A woman faces the void in her life and home after the death of her longtime companion.
“He was a big man and he leaves a big space,” writes Christina about the recently deceased Rudy, a Vienna-born composer who shared her life for 28 years. At five o’clock, when Rudy would punctually begin grinding ice and slicing lime for her gin and soda, their farmhouse in upstate New York seems especially empty. Throughout, Frances Halsband’s line drawings of objects like Rudy’s chair, his metronome, and “Ralph the knife” (for the limes) underscore the text’s keening sense of absence as a palpable physical presence. Like Godwin (Evensong, 1990, etc.), Christina is a southern-born, divorced novelist, veteran of a teaching stint at Iowa; these similarities to her creator, along with the dedication to composer Robert Starer, Godwin’s own partner, who died in 2001, suggest that this is not so much fiction as an autobiographical meditation on love and loss cast in the form the author knows best.
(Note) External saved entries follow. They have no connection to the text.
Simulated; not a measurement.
{"formula": "Fe15Co", "space_group": "Pm-3m", "property": "magnetocrystalline anisotropy and orbital moments", "method": {"name": "r²SCAN with spin–orbit coupling, by second variation with a local stand-in for r²SCAN's exchange–correlation kernel in the spins' response", "program": "dft", "known_error": "We haven't tested its orbital moments against measurements."}, "notes": ["Orbital moments are means over a site's atoms, within atomic spheres, in second variation, and positive where parallel to the atom's spin.", "The finest k-mesh has 256 points, with 109 empty bands and a smearing of 0.1 eV.", "An element's sites are numbered as they come in the structure.", "The remaining notes are on the crystal's structure and ground state.", "r²SCAN puts the magnetic metals Cr, Fe and Co too low in energy beside many of their compounds, so one that has been made can seem unstable, most of all where that element is among its competing phases.", "r²SCAN can give a metal moments that are too large, or that the real one lacks, and can choose the wrong order."], "structure": {"cell": {"a": 5.709}, "sites": [["Fe", "1a", 0, 0, 0], ["Fe", "3c", 0, 0.5, 0.5], ["Fe", "3d", 0.5, 0, 0], ["Fe", "8g", 0.252, 0.252, 0.252], ["Co", "1b", 0.5, 0.5, 0.5]], "relaxed_in": "r²SCAN", "starting_structure": "a calculated one from the Materials Project"}, "values": {"anisotropy_constant_MJ_per_m3": null, "spin_magnetisation_T": 2.57, "orbital_moments_μB": {"spins along a": {"Fe1": 0.039, "Fe2": 0.04, "Fe3": 0.037, "Fe4": 0.039, "Co": 0.067}}}, "ground_state": {"method": "r²SCAN", "program": "dft", "energy_above_hull_meV_per_atom": 3, "magnetic_order": "ferromagnetic"}, "notes_on_the_results": {"notes": ["Spin–orbit coupling is added to the collinear state by second variation. In r²SCAN the spin moments within atomic spheres are Fe1 2.80, Fe2 2.70, Fe3 2.78, Fe4 2.78, Co 1.91 μB.", "The crystal and its order are cubic, so to second order in the coupling no direction is favoured. The fourth-order constant that is left isn't calculated. In a metal it is usually some hundredths of a MJ/m³, but can be much more where an atom has a large orbital moment."]}, "run_times": {"this_property": ["r²SCAN single point with force-theorem magnetic anisotropy (16 atoms, 256 k-points, spin-polarised): 2.0 min on 4 vCPUs (AMD EPYC)."]}}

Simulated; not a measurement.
{"formula": "LaYAs", "space_group": "I4/mmm", "property": "electric field gradients and quadrupole couplings", "method": {"name": "r²SCAN+rVV10", "program": "dft", "known_error": "In our tests on 74 crystals, none a known magnet or with a U, 83 quadrupole couplings lay typically 10% from the measured ones, but small ones can be far off, and in four salts with nearly degenerate d orbitals Fe's Mössbauer splittings were mostly 1.6 to 3 times too large."}, "notes": ["The gradients are for atoms at rest. Vzz is the tensor's principal value of largest size. A coupling is the size of eQVzz/h, for the isotope's tabulated quadrupole moment Q (Stone, IAEA, INDC(NDS)-0833, 2021).", "The gradients are those of the magnetic state, whose order, uneven filling of the orbitals or slight distortion can give a site a gradient or an asymmetry that the structure's symmetry forbids. Where it makes a site's atoms differ, the largest is given. An NQR line leaves out the hyperfine field of that order, which would split it."], "caution": "Some of these results are doubtful; see the notes after them.", "structure": {"cell": {"a": 4.267, "c": 16.905}, "sites": [["La", "4c", 0, 0.5, 0], ["Y", "4e", 0, 0, 0.182], ["As", "4e", 0, 0, 0.3544]], "relaxed_in": "r²SCAN+rVV10", "starting_structure": "a calculated one from the Alexandria database"}, "values": {"sites": {"La": {"Vzz_1e21_V_per_m2": -25.1, "asymmetry": 0.35, "isotope": "139La", "quadrupole_coupling_size_MHz": 125, "highest_NQR_line_MHz": 26.4}, "Y": {"Vzz_1e21_V_per_m2": -4.46, "asymmetry": 0.0}, "As": {"Vzz_1e21_V_per_m2": -1.05, "asymmetry": 0.0, "Vzz_axis": "along c (towards a neighbouring Y)", "isotope": "75As", "quadrupole_coupling_size_MHz": 7.89, "highest_NQR_line_MHz": 3.95}}}, "ground_state": {"method": "r²SCAN+rVV10", "program": "dft", "energy_above_hull_meV_per_atom": 92, "magnetic_order": "ferromagnetic", "kind_of_order_is_decided_in_this_method": false}, "notes_on_the_results": {"notes": ["By Löwdin's projections, As's p orbital along the axis of Vzz holds 1.29 electrons, and the two across it 1.32 each on average. These counts move charge from anions to cations, so they compare only between sites with like neighbours, and to about 0.03 electron. In our tests an imbalance of under 0.2 electron followed the gradient poorly.", "At La and Y, a coarser mesh of k-points may change the gradient by up to a quarter, or by 0.04 × 10²¹ V/m² where it is small.", "The remaining notes are on the crystal's structure and ground state.", "The magnetic order is undecided, since a rougher run with opposed spins, which are slight within the atomic spheres, ended near or below parallel spins and wasn't followed up. DFT often gives a metal weak moments that the real one lacks, so this one's may not be real."]}, "run_times": {"this_property": ["r²SCAN+rVV10 single point with electric field gradients, 2 runs (6 atoms, spin-polarised): 48 s (2,700 k-points) and 63 s (1,600 k-points) on 16 vCPUs (Intel Xeon).", "r²SCAN+rVV10 single point (6 atoms, 512 k-points, spin-polarised): 2.1 min on 4 vCPUs (Intel Xeon).", "Together these used 38 vCPU-minutes."]}}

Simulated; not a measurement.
{"formula": "GdCuO2", "space_group": "P6_3/mmc", "property": "Bader charges", "method": {"name": "r²SCAN, with Bader's analysis of the density", "program": "our DFT code", "known_error": "In our tests on over 100 crystals, our DFT code's and VASP's mean charges of an element differed by 0.01 e in the median, and by about 0.3 e at most, in perchlorates, where our DFT code's match a calculation with all the electrons."}, "notes": ["A Bader charge is not an oxidation state: in a salt it's usually smaller, and in an alloy it also counts how the atoms share the space.", "Our own script averages the atoms' charges, and gives any maximum of the density on a bond between two like atoms of a non-metal or metalloid to those atoms.", "The remaining notes are on the crystal's structure and ground state.", "r²SCAN binds monovalent Cu in oxides too weakly against divalent Cu and the metal, by about 0.1 eV for each Cu atom in our test against measurement. So it makes Cu₂O unstable against CuO and Cu, though the real one is stable.", "The gap in r²SCAN is typically 20 to 30% too narrow, by our tests.", "r²SCAN can choose the wrong magnetic order, or give one to a crystal that really has none."], "structure": {"cell": {"a": 3.612, "c": 11.331}, "sites": [["Gd", "2a", 0, 0, 0], ["Cu", "2c", "1/3", "2/3", 0.25], ["O", "4f", "1/3", "2/3", 0.0909]], "relaxed_in": "r²SCAN", "starting_structure": "a calculated one from the Open Quantum Materials Database"}, "values": {"mean_charges_e": {"Gd": 2.15, "Cu": 0.54, "O": -1.34}, "mean_basin_volumes_Å3": {"Gd": 15.0, "Cu": 20.0, "O": 14.5}}, "ground_state": {"method": "r²SCAN", "program": "our DFT code", "energy_above_hull_meV_per_atom": 21, "magnetic_order": "antiferromagnetic"}, "run_times": {"this_property": ["Our DFT code, r²SCAN single point with Bader charges (32 atoms, 144 k-points, spin-polarised): 2.3 min on 16 vCPUs (AMD EPYC)."]}}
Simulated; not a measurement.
{"formula": "VFeSi", "space_group": "Amm2", "property": "Bader charges", "method": {"name": "r²SCAN, with Bader's analysis of the density", "program": "our DFT code", "known_error": "In our tests on over 100 crystals, our DFT code's and VASP's mean charges of an element differed by 0.01 e in the median, and by about 0.3 e at most, in perchlorates, where our DFT code's match a calculation with all the electrons."}, "notes": ["Sites are numbered by element in the order of the structure's list, and are given only where an element's atoms differ by 0.05 e or more.", "A Bader charge is not an oxidation state: in a salt it's usually smaller, and in an alloy it also counts how the atoms share the space.", "Our own script averages the atoms' charges, and gives any maximum of the density on a bond between two like atoms of a non-metal or metalloid to those atoms.", "Electrons between the atoms, as in an electride, count as an atom's unless the density has a maximum there.", "The remaining notes are on the crystal's structure and ground state.", "r²SCAN puts the magnetic metals Cr, Fe and Co too low in energy beside many of their compounds, so one that has been made can seem unstable, most of all where that element is among its competing phases.", "r²SCAN can give a metal moments that are too large, or that the real one lacks, and can choose the wrong order."], "caution": "The crystal's structure or ground state is in some doubt; see the notes after the results.", "structure": {"cell": {"a": 3.245, "b": 10.84, "c": 6.263}, "sites": [["V", "2a", 0, 0, 0], ["V", "4d", 0, 0.2026, 0.3899], ["Fe", "2b", 0.5, 0, 0.3374], ["Fe", "4e", 0.5, 0.1315, 0.7185], ["Si", "2a", 0, 0, 0.5948], ["Si", "4e", 0.5, 0.165, 0.0912]], "relaxed_in": "r²SCAN", "starting_structure": "a calculated one from the Alexandria database"}, "values": {"mean_charges_e": {"V": 1.03, "Fe": -0.24, "Si": -0.79}, "charges_of_unlike_sites_e": {"Si1": -0.5, "Si2": -0.94}, "mean_basin_volumes_Å3": {"V": 10.0, "Fe": 12.1, "Si": 14.6}}, "ground_state": {"method": "r²SCAN", "program": "our DFT code", "energy_above_hull_meV_per_atom": 16, "magnetic_order": "antiferromagnetic"}, "notes_on_the_results": {"notes": ["The remaining notes are on the crystal's structure and ground state.", "The crystal's structure is within 0.1 Å of space group P-62m.", "The crystal's relaxation began in space group Ima2 with 18 atoms in the primitive cell, and ended within 0.03 Å of the higher symmetry of space group Amm2.", "Learned potentials relaxed some other structures of this formula and put them higher, and DFT didn't calculate them, so one may still be lower."]}, "run_times": {"this_property": ["Our DFT code, r²SCAN single point with Bader charges (36 atoms, 192 k-points, spin-polarised): 3.8 min on 16 vCPUs (AMD EPYC)."]}}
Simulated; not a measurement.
{"formula": "BiGa2RuO8", "space_group": "Cmmm", "property": "a calculation that gave no result", "of": {"calculation": "the phonons' Boltzmann equation", "settings": {"functional": "r2SCAN", "temperature": 300, "grain": 100}}, "method": {"name": "the phonons' Boltzmann equation, for the crystal as relaxed in r²SCAN", "program": "dft"}, "notes": ["The remaining notes are on the crystal's structure and ground state.", "The magnetic orders were compared without spin–orbit coupling, which is strong on Ru, and can change which is lowest.", "r²SCAN can choose the wrong magnetic order, or give one to a crystal that really has none."], "caution": "The crystal's structure or ground state is in some doubt; see the notes after the results.", "structure": {"cell": {"a": 6.454, "b": 6.513, "c": 6.286}, "sites": [["Bi", "2a", 0, 0, 0], ["Ga", "4l", 0, 0.5, 0.2533], ["Ru", "2d", 0, 0, 0.5], ["O", "4g", 0.3192, 0, 0], ["O", "4h", 0.2939, 0, 0.5], ["O", "8n", 0, 0.2005, 0.2694]], "relaxed_in": "r²SCAN", "starting_structure": "a calculated one from the Alexandria database"}, "ground_state": {"method": "r²SCAN", "program": "dft", "energy_above_hull_meV_per_atom": 61, "magnetic_order": "antiferromagnetic"}, "notes_on_the_results": {"notes": ["The conductivity isn't settled, since in 8 of the 29 pairs of displaced supercells the electrons settled with other magnetic moments than the crystal's at rest.", "The remaining notes are on the crystal's structure and ground state.", "Without a U, the gap in r²SCAN of a compound with moments on an open d shell can be several times too narrow."]}, "run_times": {"this_calculation": ["Drawing of randomly displaced supercells: 2 s on 4 vCPUs (Intel Xeon).", "r²SCAN single point, 62 runs (spin-polarised): from 63 s (72 atoms, 16 k-points) to 17 min (120 atoms, 60 k-points) on 16 vCPUs, summing to 3.6 h.", "Together these used 58 vCPU-hours."]}}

A few carefully selected memories reveal Rudy’s arrogance and frequently awful social behavior as well as his warmth and charm. Godwin’s experience and skill (this is her 11th novel) show in the absence of sentimentality, the seamless shiftings of time as Christina remembers incidents from her past, and the nicely calibrated mix of tragedy and comedy. The predominant tone is certainly sad, but there’s a surprising amount of humor, particularly in some very maladroit sympathy notes (“Beth is on her way to becoming an accomplished musician. Had it not been for Rudy’s prompting, I might not have acted so quickly”). The story does feel rather slight, but presumably it’s intended to be a personal statement, not the last word on death or loss. As Rudy once remarked about his work, “I used to try to be original. Now I try to be clear and essential.”
Intimate and touching, albeit not revelatory.